The EPA announced a renewable volume obligation—the amount of clean fuel that refiners have to make or buy—for biomass-based diesel of 2.82 billion gallons in 2023 and 3.04 billion in 2024. But producers in the U.S. made more than four billion gallons in 2023, and foreign producers exported nearly one billion gallons to the U.S., Fernandes noted.
“You have this massive supply and demand imbalance,” Fernandes said. “That was an arguably very bad miss by the EPA.”
The two plants that Chevron said it would close indefinitely make up a very small portion of U.S. supply. The Iowa one makes 30 million gallons a year of biodiesel. The Wisconsin one makes 20 million gallons. Before the closures, Chevron had capacity to produce 400 million gallons of biodiesel annually in various parts of the country and in Europe.
It also makes 90 million gallons of other clean fuels including renewable diesel, a faster-growing version of clean diesel that can be mixed directly into fuel tanks without having to be blended with fossil fuels. Chevron is expanding its renewable diesel plant in Louisiana so that it has capacity to produce 350 million gallons.
The rest of the company’s plants remain profitable, Fernandes said. The company remains on track to grow its capacity to 100,000 barrels of renewable fuels a day, up from about 30,000 today, the company said. That target isn’t chump change. It represents a significant portion of the roughly 3.7 million barrels of diesel used in the U.S. each day.

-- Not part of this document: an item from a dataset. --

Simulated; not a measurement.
{"formula": "K3Ba2NpO6", "space_group": "C2/m", "property": "magnetic ordering temperature, exchange couplings and magnons", "method": {"name": "r²SCAN+U (U = 1 eV on Np) fit to collinear orders' energies, with a classical Monte Carlo", "program": "The DFT code and UppASD 6.0.2", "known_error": "Our tests had too few crystals with such spins to give its error."}, "notes": ["These values belong to the calculated collinear order, which may well not be the real one, and another order would have others.", "The couplings are from the energies of collinear orders, with the relaxed crystal held. 10 runs were made, in cells of up to 24 atoms. The k-meshes have 18 to 24 points.", "The Curie–Weiss temperature is much rougher than an ordering temperature, and can have the wrong sign where couplings compete.", "With the same couplings, quantum spins S would have mean-field and Curie–Weiss temperatures (S + 1)/S times as large as these classical ones.", "With a U the couplings and magnons may still be too strong. Classical spins order too low, which can hide that in the temperature.", "The remaining notes are on the crystal's structure and ground state.", "The ground state's moments on neptunium are the spins alone, without the orbital moments that spin–orbit coupling brings. The real moments on neptunium, and their order, may be quite different, or they may vanish.", "With spin–orbit coupling a gap in r²SCAN+U is usually too narrow, so it needn't be nearer the real one than the gap without.", "r²SCAN+U can choose the wrong magnetic order, or give one to a crystal that really has none."], "caution": "The crystal's structure or ground state is in some doubt; see the notes after the results.", "structure": {"cell": {"a": 6.577, "b": 11.386, "c": 6.539, "beta": 109.57}, "sites": [["K", "2a", 0, 0, 0], ["K", "4g", 0, 0.3417, 0], ["Ba", "4h", 0, 0.1672, 0.5], ["Np", "2d", 0, 0.5, 0.5], ["O", "4i", 0.2868, 0, 0.6924], ["O", "8j", 0.2048, 0.3627, 0.6982]], "relaxed_in": "r²SCAN+U (U = 1 eV on Np)", "starting_structure": "a calculated one from the Alexandria database"}, "values": {"curie_temperature_K": null}, "ground_state": {"method": "r²SCAN+U", "program": "dft", "energy_above_hull_meV_per_atom": 0, "magnetic_order": "ferromagnetic", "kind_of_order_is_decided_in_this_method": false}, "notes_on_the_results": {"notes": ["Because of the f moments of Np, none of the figures below is given as a value.", "They are fitted to E = −Σ J e·e over pairs of unit vectors, so a positive J favours parallel spins. There are 5 couplings, out to 8.5 Å, which take in those of longer bonds. They have as many terms as there are energies, so nothing tests the fit. The spins are Np 2.0 μB, by the orders' net moments. Spin–orbit coupling is left out, and the functional describes the f moments of Np badly, so what follows may be far from the truth.", "The chief couplings in meV, each with the first atom's number of such neighbours: Np–Np +0.01 (2 at 6.54 Å), +0.10 (4 at 6.58 Å), −0.03 (2 at 6.58 Å), +0.01 (2 at 7.56 Å), +0.01 (4 at 8.46 Å).", "All of one atom's couplings add up to: Np +0.44 meV.", "In the model this order is stable against every small turn, so no spiral, canting or other order lies lower.", "In a classical Monte Carlo (UppASD) it orders at 1.2 K, against 1.7 K in mean field. The Curie–Weiss temperature is +1.7 K for these classical spins.", "Magnons, by UppASD's linear spin-wave theory without anisotropy: their band is 0.90 meV wide, and the stiffness D of ħω = Dq² is 2.5 meV Å², the geometric mean of three principal values that run from 1.2 to 7.1. That is an exchange stiffness A of 0.01 pJ/m.", "The remaining notes are on the crystal's structure and ground state.", "The magnetic order is undecided, since the lowest states are too close to rank with confidence.", "The gap depends on the order: in r²SCAN+U and on the same k-points, another state, with opposed spins and no net moment, has a gap that is 0.11 eV wider."]}, "run_times": {"this_property": ["r²SCAN+U single point, 8 runs (24 atoms, spin-polarised): from 17 s (24 k-points) to 40 s (18 k-points) on 16 vCPUs (Intel Xeon), summing to 3.5 min.", "r²SCAN+U single point, 2 runs (24 atoms, 18 k-points, spin-polarised): 78 s to 2.2 min each on 4 vCPUs (Intel Xeon).", "UppASD, classical Heisenberg Monte Carlo temperature scan with the model's ground state and spin waves (1 spin and 7 couplings per cell, supercells of some thousands of spins): 16 s on 16 vCPUs (Intel Xeon).", "Together these used 73 vCPU-minutes."]}}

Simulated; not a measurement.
{"material": "amorphous Al₈₀Li₂₀ oxide", "nominal_atomic_percent": {"Al": 34.78, "Li": 8.7, "O": 56.52}, "how_its_cells_were_made": "The learned potential PET-MAD-S 1.6 cooled 6 melts of about 100 atoms (starting temperature 3500 to 3800 K) at 95 to 100 K/ps, with its pressure corrected to DFT's, to 45% of their starting temperature, and then to 300 K in a few ps. VASP, in r²SCAN+rVV10 without spin, then relaxed each glass's atoms and volume at 0 K. Springs kept the hot anions from pairing. So fast a quench leaves more disorder than a real glass has, and the composition may really crystallise or unmix.", "cell": "Number 3 of 6. One cell's values scatter about the glass's.", "atoms_in_the_cell": {"Al": 34, "Li": 8, "O": 55}, "structure": {"method": "A learned potential's quench, last relaxed in r²SCAN+rVV10 by our DFT code.", "cubic_cell_side_angstrom": 10.226, "positions_angstrom": {"Al": [[0.91, 5.86, 2.92], [1.44, 3.34, 3.97], [0.28, 0.35, 4.81], [2.13, 7.04, 8.93], [7.95, 2.04, 8.64], [7.25, 1.42, 1.6], [4.04, 2.01, 4.82], [3.29, 4.43, 1.61], [0.22, 0.81, 2.07], [7.93, 3.98, 0.72], [9.22, 2.74, 6.11], [5.26, 10.1, 2.87], [9.89, 7.2, 7.49], [0.66, 3.5, 0.9], [6.88, 7.03, 6.94], [0.04, 5.47, 5.53], [3.42, 6.24, 4.22], [9.25, 7.76, 3.33], [8.79, 9.72, 10.14], [5.78, 9.21, 10.12], [6.82, 2.84, 3.85], [8.79, 9.75, 7.02], [3.92, 7.33, 1.59], [6.3, 7.27, 3.88], [4.9, 1.43, 7.98], [4.27, 6.81, 7.26], [1.76, 8.38, 6.1], [1.14, 8.46, 1.07], [2.74, 9.43, 3.61], [5.68, 9.59, 5.93], [5.66, 5.84, 9.82], [10.08, 4.57, 8.42], [2.25, 2.37, 7.3], [3.14, 4.2, 9.09]], "Li": [[2.52, 4.78, 6.21], [0.65, 0.1, 8.53], [7.55, 7.18, 0.97], [2.73, 1.53, 1.94], [5.69, 4.78, 5.6], [7.69, 9.98, 4.24], [6.66, 1.74, 6.1], [3.18, 9.69, 8.47]], "O": [[5.91, 0.2, 1.22], [5.87, 6.06, 8.06], [9.74, 6.26, 4.08], [9.26, 5.51, 7.06], [4.88, 6.52, 3.12], [0.53, 1.65, 3.62], [9.13, 3.07, 7.85], [5.17, 7.47, 0.29], [9.65, 1.02, 6.16], [6.46, 2.13, 7.83], [4.5, 4.64, 0.29], [0.99, 6.76, 6.27], [2.54, 7.77, 0.27], [4.75, 0.89, 6.18], [0.49, 4.2, 2.5], [3.83, 2.86, 8.16], [6.64, 1.11, 3.33], [0.24, 8.94, 7.11], [7.77, 2.95, 5.25], [0.25, 7.32, 2.05], [0.96, 1.82, 0.9], [2.13, 4.17, 0.29], [2.84, 8.05, 7.57], [7.44, 8.69, 10.07], [7.17, 5.46, 0.33], [3.82, 0.73, 3.59], [1.9, 5.2, 4.37], [0.2, 3.72, 5.33], [2.72, 6.05, 2.22], [6.83, 6.41, 5.31], [7.32, 10.13, 6.12], [9.56, 4.16, 10.18], [7.53, 3.23, 2.29], [4.05, 5.81, 5.83], [7.5, 2.37, 0.06], [9.49, 9.32, 4.09], [1.53, 3.9, 7.96], [5.78, 9.0, 4.24], [3.95, 8.92, 2.31], [3.34, 5.84, 8.51], [2.16, 0.82, 7.93], [2.94, 3.2, 2.81], [5.42, 8.14, 6.85], [4.92, 10.17, 8.93], [5.26, 3.21, 4.53], [8.71, 0.42, 8.62], [0.5, 6.42, 8.9], [1.46, 9.73, 2.29], [8.79, 0.46, 1.48], [7.61, 7.63, 2.78], [0.2, 9.19, 10.08], [1.84, 9.92, 5.14], [2.72, 7.85, 4.5], [2.56, 2.69, 5.53], [8.27, 7.97, 7.4]]}}, "density": {"method": "The volume that VASP's r²SCAN+rVV10 gave after the learned potential's quench.", "known_error": "It was 4% from the measured density (root mean square) in 45 oxide glasses and dense films.", "g_per_cm3": 2.88}, "thermal_conductivity": {"method": "Calculated by the harmonic theory of Allen and Feldman, in r²SCAN+rVV10 without spin, by our plane-wave PAW DFT code. That relaxed the cell's atoms again at its volume, to 0.003 eV/Å, and found its force constants by perturbation theory, at 500 eV and Γ. They were interpolated to 4×4×4 wavevectors, with the long-ranged forces of the Born charges. A mode's diffusivity sums its couplings to the others by the heat flux, and we gave that sum's delta function a Gaussian's standard deviation of 1.6 meV, which is four spacings of the lower half of the modes. The modes have Bose–Einstein statistics, and the structure is frozen at every temperature. Anharmonicity, the long free paths of sound waves, any electrons' heat and a film's interfaces are left out.", "known_error": "It usually reads low, and it failed its check on films. For about 55 bulk oxide glasses at room temperature, it gave a median 0.8 of the measured value, and 0.65 to 1.1 for eight in ten. About a quarter of those were measured as diffusivities, which we multiplied by our own heat capacities. For 19 oxide and nitride films the median was 0.8 too, but that range was 0.5 to 1.6, and it predicted the changes between one laboratory's films no better than assuming none. In–Zn and In–Ga–Zn oxides read 0.45 to 0.75, and no oxide of Hf or Zr could be checked. Other temperatures are nearly unchecked, and the cold values can be much lower still, as Si₃N₄'s was at 100 K.", "cautions": ["Some of these results are doubtful; see the notes after them."], "at_300_k_w_per_m_k": 1.41, "along_x_y_and_z_at_300_k_w_per_m_k": [1.4, 1.35, 1.47], "by_temperature_w_per_m_k": {"100 K": 0.537, "150 K": 0.852, "200 K": 1.09, "250 K": 1.27, "300 K": 1.41, "400 K": 1.58, "500 K": 1.68, "600 K": 1.74}, "notes_on_the_results": {"cautions": ["In this cell, halving or doubling the Gaussian changes the value at 100 K by 10%."]}}, "dielectric_response": {"method": "Perturbation theory in r²SCAN+rVV10 by our DFT code, on a shifted 2×2×2 mesh, with the ions' part from the harmonic modes at Γ. One soft mode can dominate that part in a cell.", "known_error": "These weren't themselves checked against measurements. In 356 oxide cells both constants were a median 2% above those of a method in VASP, whose static constant erred by about 25% against measured oxides. That one was 1.6 to 1.8 times too high for five of nine films with much La or Zr, and only 0.4 to 0.6 of the four highest measured constants, those of Nb₂O₅, SrTa₂O₆, LaLuO₃ and a bismuth borate.", "electronic_dielectric_constant": 2.69, "static_dielectric_constant": 7.77, "mean_born_charges_e": {"Al": 2.66, "Li": 1.03, "O": -1.8}}, "run_times": ["r²SCAN+rVV10 relaxation, perturbation theory with a field and Allen–Feldman sums in our DFT code (97 atoms): 307 s on 16 vCPUs (AMD EPYC)."]}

That said, the price crash threatens the industry’s growth. Fernandes said the EPA can still remedy the problem by revising the renewable volume obligation higher, which would boost the RINs prices. “The driver for demand is the Renewable Fuel Standard. If you don’t get that right, these RIN credits will drop dramatically.”
The EPA didn’t respond to a request for comment on Chevron’s criticisms and the agency’s plans. Currently, the EPA’s 2025 renewable volume obligations are below current production rates, which points to further problems for RIN values.
Adding new requirements for clean fuels would cost fossil fuel refiners money and could end up making diesel and gasoline more expensive.
Chevron’s criticisms are notable because the company is often on the other side of debates about government clean fuel regulations, arguing that they lead to higher fuel bills. The company has criticized California for its regulations, for instance, saying they make the cost of doing business in the state too high and end up hurting consumers.
Fernandes, however, said the company’s arguments aren’t contradictory.
“We are committed to—this sounds like motherhood and apple pie—affordable, reliable and cleaner energy,” Fernandes said. “This is a demonstration of our commitment to wanting regulation that will promote affordable, reliable and ever-cleaner energy. It has to be all three.”